▶ [EXERCISE PROMPT]
Using the forum thread on profiling a vector outer product in matlab, answer these questions.
1. What is ids_A a vector of?
2. Which function does the reply suggest calling in place of the outer product multiplication?
3. In which direction is the second vector v replicated?

▶ [GIVEN PASSAGE]
How to profile a vector outer product in matlab - matlab

during my matlab profiling, i noticed one line of code that consumes much more time than i imagined. Any idea how to make it faster?
X = Y(ids_A, ids_A) - (Y(ids_A,k) * Y(k,ids_A))/Y(k,k);
X, and Y are symmetric matrices with the same size (dxd), k is an index of a single row/column in Y, ids_A is a vector of indices of all the other rows/columns( therefore Y(ids_A,k) is a column vector and Y(k,ids_A) is a row vector)
ids_A = setxor(1:d,k);
Thanks!

You can perhaps replace the outer product multiplication with a call to bsxfun:
X = Y(ids_A, ids_A) - (bsxfun(#times, Y(ids_A,k), Y(k,ids_A))/Y(k,k));
So how does the above code work? Let's take a look at the definition of the outer product when one vector is 4 elements and the other 3 elements:
Source: Wikipedia
As you can see, the outer product is created by element-wise products where the first vector u is replicated horizontally while the second vector v is replicated vertically. You then find the element-wise products of each element to produce your result. This is eloquently done with bsxfun:
bsxfun(#times, u, v.');
u would be a column vector and v.' would be a row vector. bsxfun naturally replicates the data to follow the above pattern, and then we use #times to perform the element-wise products.

▶ [RECORD EXCERPTS]
We ran PBEsol on a neutral Zr vacancy (Vac$_{\mathrm{Zr}}$) in Zr$_2$VCo$_3$ (#166) (24-atom supercell) and found that its DOS within ~0.4 eV of E$_F$ is 0.959 states/eV per atom.
We ran MACE-MPA-0 (machine-learned potential) on Cd substituting for Tl in KTlO2 (R-3m) (1 in 13) and found that its substitution energy is -0.21 eV.
When MgHfAs$_2$ (#160) is calculated with PBEsol, the θ$_D$ from elastic constants is 240.7 K.
When a neutral Zn vacancy in Y2ZnMnO6 (C2/m) (40-atom cell, from the pure elements) is calculated with r²SCAN, the E$_{form}$ is 5.58 eV.
We ran TM on a neutral Rh-on-Hf antisite (RhHf) in HfRuRhIn (#216) (32-atom supercell) (remark: doubtful: the average over energy may be far from the value at the Fermi level itself, and can even change the other way) and found that its DOS within ~0.4 eV of E$_F$ is 0.321 states/eV per atom.
When an As substitutional on Fe (AsFe) in rhombohedral bismuth iron oxide (#161) (1 in every 8 substituted) is calculated with LDA, the total magnetization of the cell is 4.968 μB and the maximum local spin moment is 3.577 μB.
When an In substitutional on Ge (InGe) in ZnGeSn$_2$O$_6$ (#146) (1 in every 4 substituted) is calculated with r²SCAN (remark: doubtful), the substitution energy is -1.96 eV.
We ran AM05 on a neutral I vacancy (6-fold site) in CsLiI2 (P4/nmm) (64-atom cell) and found that its total magnetization of the cell is 1 μB and its maximum local spin moment is 0.399 μB.
Experimentally, ZnTiO3 (R-3) has a band gap of 3.1 eV. We ran AM05+U on LiNbO3-type ZnTiO3 (R3c) and found that its theoretical largest energy gap near the Fermi level is 3.635 eV and its theoretical highest occupied to lowest unoccupied eigenvalue gap is 3.635 eV.
We ran HISS+SOC on a (100) slab of ZrPd$_2$Cu (#59) (4.6 Å thick film) (remark: doubtful: it includes the strain energy of another functional's geometry) and found that its surface formation energy is 1.54 J/m^2.
When a Zn substitutional on Al (ZnAl) in Hf$_2$Cr$_3$Al (#166) (1 in every 4 substituted) is calculated with PET-OMAD-S (machine-learned potential), the substitution energy is 0.48 eV.
When a neutral P vacancy (VP) (site 1 of 2) in TaNbAsP (#1) (24-atom simulation cell, with respect to the elemental phases) is calculated with r²SCAN, the E$_{form}$ is 4.65 eV.
We ran LDA on a Sb substitutional on Zn (SbZn) (site 3 of 3) in Mg$_2$HgZn$_3$S$_6$ (#8) (1 in every 9 substituted) and found that its total magnetization of the cell is 0.926 μB and its maximum local spin moment is 0.256 μB.
We ran r²SCAN on a (100) slab of Na$_4$OI$_2$ (#139) (6.9 Å thick film) and found that its surface formation energy is 0.31 J/m^2.
We ran PBEsol+DMFT on a C substitutional on O (CO) in Zr$_3$NbO (#221) (1 in every 8 substituted) and found that its max. long-lived d moment (PM state) is 0.144 μB and its maximum instantaneous local moment of a d shell is 1.788 μB.
When a neutral Se-on-S antisite (SeS) (site 2 of 7) in TaW$_3$S$_7$Se (#6) (24-atom simulation cell, with respect to the elemental phases) is calculated with PET-MAD-S 1.6 (machine-learned potential) (remark: doubtful: it includes the strain energy of another functional's geometry), the E$_{form}$ is 0.48 eV.
Experimentally, Sc2O3 (Ia-3) has a formation enthalpy of -1908 kJ/mol. We ran MACE-MPA-0 (machine-learned potential) on scandium sesquioxide (#167) and found that its ΔH$_f$ is -3.67 eV atom⁻¹.
We ran r²SCAN on a neutral Hg vacancy (next to 4 Te) in Hg5SSeTe3 (Cm) (30-atom cell) (remark: doubtful: the moment doesn't fit the electron count, so bands are partly filled on this k-mesh) and found that its theoretical highest occupied to lowest unoccupied eigenvalue gap is 0.000 eV.
When the (100) surface of CsTl2NbTe4 (I-42m) (12.3 Å film) is calculated with HSE06, the electron affinity (EA) is 3.73 eV.
We ran r²SCAN+SOC on a neutral Mg vacancy (VMg) in MgIr$_2$Sn$_2$ (#59) (30-atom simulation cell, with respect to the elemental phases) (remark: doubtful: it includes the strain energy of another functional's geometry) and found that its E$_{form}$ is 2.40 eV.
When a (101) slab of Rb$_2$TeO$_2$F$_4$ (#87) (20.4 Å thick film) is calculated with r²SCAN, the surface formation energy is 0.12 J/m^2.
We ran r²SCAN on a Sn substitutional on Zr (SnZr) in monoclinic zirconium(IV) oxide (1 in every 8 substituted) and found that its substitution energy is 6.16 eV.
We ran PBEsol on a Bi substitutional on S (BiS) (site 2 of 6) in Mg$_3$Cd$_4$S$_6$Se (#8) (1 in every 12 substituted) (remark: doubtful: it relaxed to a cell whose proportions differ from the given one's by over 8%) and found that its total magnetization of the cell is 0.333 μB and its maximum local spin moment is 0.097 μB.
When a neutral As vacancy (VAs) in InGa$_2$AlAs$_4$ (#121) (32-atom simulation cell, with respect to the elemental phases) is calculated with r²SCAN, the E$_{form}$ is 3.31 eV.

▶ [ANSWER SPACE]
1. The indices of all the other rows/columns.
2. bsxfun
3. Vertically.